Many schools, including Columbia, are also grappling with how to provide fair procedures for all concerned. According to Grigoriadis, Yoffe, and Kipnis at least a hundred men have sued universities for unfair proceedings, with allegations including shoddy investigations, biased adjudication, and inadequate opportunities to review charges, present evidence or question witnesses. Anti-rape activists have sometimes minimized these concerns. In a widely circulated Washington Post op-ed concerning false allegations at the University of Virginia, Zerlina Maxwell wrote:
“We should believe, as a matter of default, what an accuser says. Ultimately, the costs of wrongly disbelieving a survivor far outweigh the costs of calling someone a rapist. … The accused would have a rough period.…But false accusations are exceedingly rare, and errors can be undone by an investigation that clears the accused, especially if it’s done quickly.”

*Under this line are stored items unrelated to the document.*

Sc 0.911 -10.85 -8.911
Sc 12.235 -10.977 -8.844
S 8.102 -4.935 -7.88
Ge 2.786 -8.344 -7.814
S -2.837 -4.665 -7.831
Ge 10.354 -8.62 -7.687
S 0.94 -4.785 -7.702
Zn 6.592 -8.762 -7.484
Ge 4.576 -2.861 -7.356
S 2.899 -10.551 -7.301
Ge -2.844 -2.47 -7.337
Zn 0.902 -2.479 -7.287
S 6.551 -11.009 -7.23
S 10.238 -10.774 -7.198
Sc -0.92 -4.784 -6.077
S -1.089 -2.161 -6.01
S 2.844 -2.08 -6.008
Sc 6.555 -4.724 -5.858
Sc 2.572 -4.595 -5.884
S 2.846 -7.199 -5.751
S 6.458 -7.34 -5.731
S 0.815 -4.874 -4.154
S 4.581 -4.905 -4.135
S 8.44 -10.145 -3.959
S 4.576 -10.17 -3.937
Sc 4.708 -7.574 -3.866
S 0.826 -1.344 -2.692
Zn 6.515 -9.782 -2.59
Zn 0.924 -3.591 -2.294
S 2.852 -3.991 -0.996
S 6.473 -11.067 -0.714

Sc in place of one S atom (Ge8S47Sc17Zn8, charge +4, atomic moments summing to 0.6 μB), loosely relaxed in r2SCAN:
80
Lattice="-7.4158 0 -10.0119 7.4873 0 -10.0127 7.4516 -12.3297 -0.0004" pbc="T T T"
S 1.018 -1.164 -19.233
S 4.678 -8.228 -19
Zn 6.614 -8.629 -17.616
Zn 0.828 -2.548 -17.473
S 6.621 -10.91 -17.229
Sc 2.736 -4.784 -16.19
S 2.771 -2.233 -16.125
S -1.015 -2.234 -16.047
S 2.836 -7.359 -15.841
S 6.54 -7.384 -15.708
S 4.61 -4.953 -14.192
S 1.052 -4.929 -14.238
S 4.658 -10.129 -13.963
S 8.486 -10.103 -13.998
Sc 8.424 -7.506 -13.98
Sc 0.889 -7.559 -13.893
Sc 4.727 -7.556 -13.926
S -2.789 -1.472 -12.81
S 0.966 -1.341 -12.794
Ge 2.838 -9.825 -12.69
Ge 10.279 -9.838 -12.685
S 4.724 -1.583 -12.743
Zn 6.591 -9.835 -12.638
Zn 0.932 -3.609 -12.364
Ge 4.588 -3.739 -12.295
Ge -2.77 -3.631 -12.301
S 2.842 -7.638 -12.201
S 10.274 -7.646 -12.197
S -0.88 -7.504 -12.193
S 6.601 -7.462 -12.122
Sc -4.723 -1.379 -11.091
Sc -0.836 -1.361 -11.094
Sc 2.737 -1.414 -11.089
S 2.837 -4.066 -10.981
S 6.43 -4.104 -10.951
S -0.983 -3.996 -11.039
Sc 6.606 -1.239 -10.98
S 2.863 -11.062 -10.817
S 6.537 -11.091 -10.772
S 10.31 -11.096 -10.822
Sc 6.805 -6.463 -9.786
S 0.96 -1.258 -9.25
S -2.813 -1.195 -9.183
S 4.629 -1.195 -9.139
Sc 8.341 -11.067 -8.975
S 8.427 -8.311 -8.963
S 1.025 -8.195 -9.015
Sc 0.908 -10.875 -8.929
Sc 4.792 -10.921 -8.943
Sc 12.232 -10.86 -8.891
S 4.783 -8.103 -8.934
S 8.059 -4.942 -7.883
S -2.834 -4.679 -7.839
Ge 10.342 -8.585 -7.694
Ge 2.795 -8.454 -7.723
S 0.948 -4.783 -7.701
Zn 6.576 -8.798 -7.457
Ge -2.855 -2.486 -7.342
Zn 0.833 -2.481 -7.343
Ge 4.567 -2.482 -7.298
S 6.563 -11.039 -7.228
S 10.24 -10.742 -7.231
S 2.896 -10.609 -7.238
Sc -0.935 -4.792 -6.073
S -1.1 -2.167 -6.017
S 2.791 -2.062 -6.006
Sc 2.529 -4.618 -5.866
S 2.885 -7.223 -5.841
Sc 6.615 -4.809 -5.78
S 6.487 -7.362 -5.714
S 4.57 -4.926 -4.168
S 0.817 -4.906 -4.147
S 8.467 -10.159 -3.966
S 4.588 -10.179 -3.949
Sc 4.744 -7.6 -3.847
S 0.845 -1.362 -2.722

Ni 7.778 9.592 16.138
Ni 1.177 1.957 16.18
Ni 7.783 5.714 16.216
Ni 4.491 11.519 16.198
Ni 1.017 5.922 16.269
Ni 1.036 9.663 16.254
Si -3.256 9.55 16.829
Si 3.563 1.952 16.943
Si 6.56 3.766 16.943
Si -3.244 5.828 16.917
Si 3.363 5.78 16.867
Si -0.258 7.799 16.89
Si 6.485 0.135 17.024
Si 9.985 1.937 17.013
Si -0.011 3.816 16.966
Si 3.31 9.621 16.975
Si 0.103 0.031 17.113
Si 6.613 7.671 17.05
C 1.135 5.847 18.346
C -1.447 7.764 18.441
C 4.769 2.028 18.525
C -2.398 6.533 18.61
C -2.437 8.961 18.575
H -3.808 11.281 18.647
H 11.558 1.751 18.707
C 5.761 3.229 18.668
C 0.482 4.51 18.73
C 2.624 5.727 18.685
C 5.691 0.789 18.752
C 10.467 1.881 18.908
H 0.695 6.698 18.877
H 5.281 4.147 19.028
H -1.864 5.66 19.001
C 6.518 7.72 19.012
H -1.934 9.859 18.952
H 7.098 10.176 19.007
C -6.064 11.269 19.02
H 3.045 6.612 19.186
H 7.499 8.192 19.207
H -1.518 11.483 19.197
C 2.031 0.008 19.313
H -0.436 4.589 19.332
H 4.104 2.075 19.406
C 1.552 3.775 19.439
C 2.714 4.458 19.445
H -0.846 7.799 19.378
H 5.123 9.507 19.352
H 3.298 11.248 19.406
H 10.555 4.081 19.496
H 7.146 5.59 19.496
C -3.43 7.066 19.532
C -3.451 8.416 19.515
C 6.745 1.334 19.642
C 6.797 2.682 19.588
C 5.389 8.486 19.61
C 6.446 6.399 19.69
C 10.004 0.747 19.751
C 10.317 3.066 19.796
H 1.383 2.806 19.902
H 3.617 4.128 19.954
H 7.548 3.298 20.083
H 9.213 6.431 20.108
H -4.121 9.056 20.091
C -0.111 0.295 20.205
H 7.431 0.699 20.194
H 12.137 0.235 20.373
C 2.138 0.597 20.535
C 4.759 7.704 20.529
C 5.418 6.409 20.582
H 3.066 0.89 21.029
C 9.702 1.215 20.994
C 9.897 2.652 21.023
C 0.806 0.772 21.09
H 3.902 7.997 21.136
H 5.135 5.59 21.244
H 9.357 0.616 21.838
H 9.726 3.289 21.892
H 0.584 1.204 22.066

Maxwell cites no evidence to support these assertions, and according to Kipnis there are many examples to the contrary—men whose lives have been upended based on allegations that are found to be unsupported or circumstances in which complainants did not clearly communicate non-consent. Labeling someone a rapist can carry enormous, and sometimes permanent, reputational, and career costs. Campuses need to work harder to create processes that are fair, and perceived to be fair, to all stakeholders.
If we have learned anything from the last two decades of campus assault initiatives, it is this: When it comes to sex, talk is cheap but cultural change is not. Over the last half century we have made enormous progress in understanding the causes and consequences of unwanted and nonconsensual sex. Our challenge now is to engage in more experimentation and evaluation of efforts to prevent it.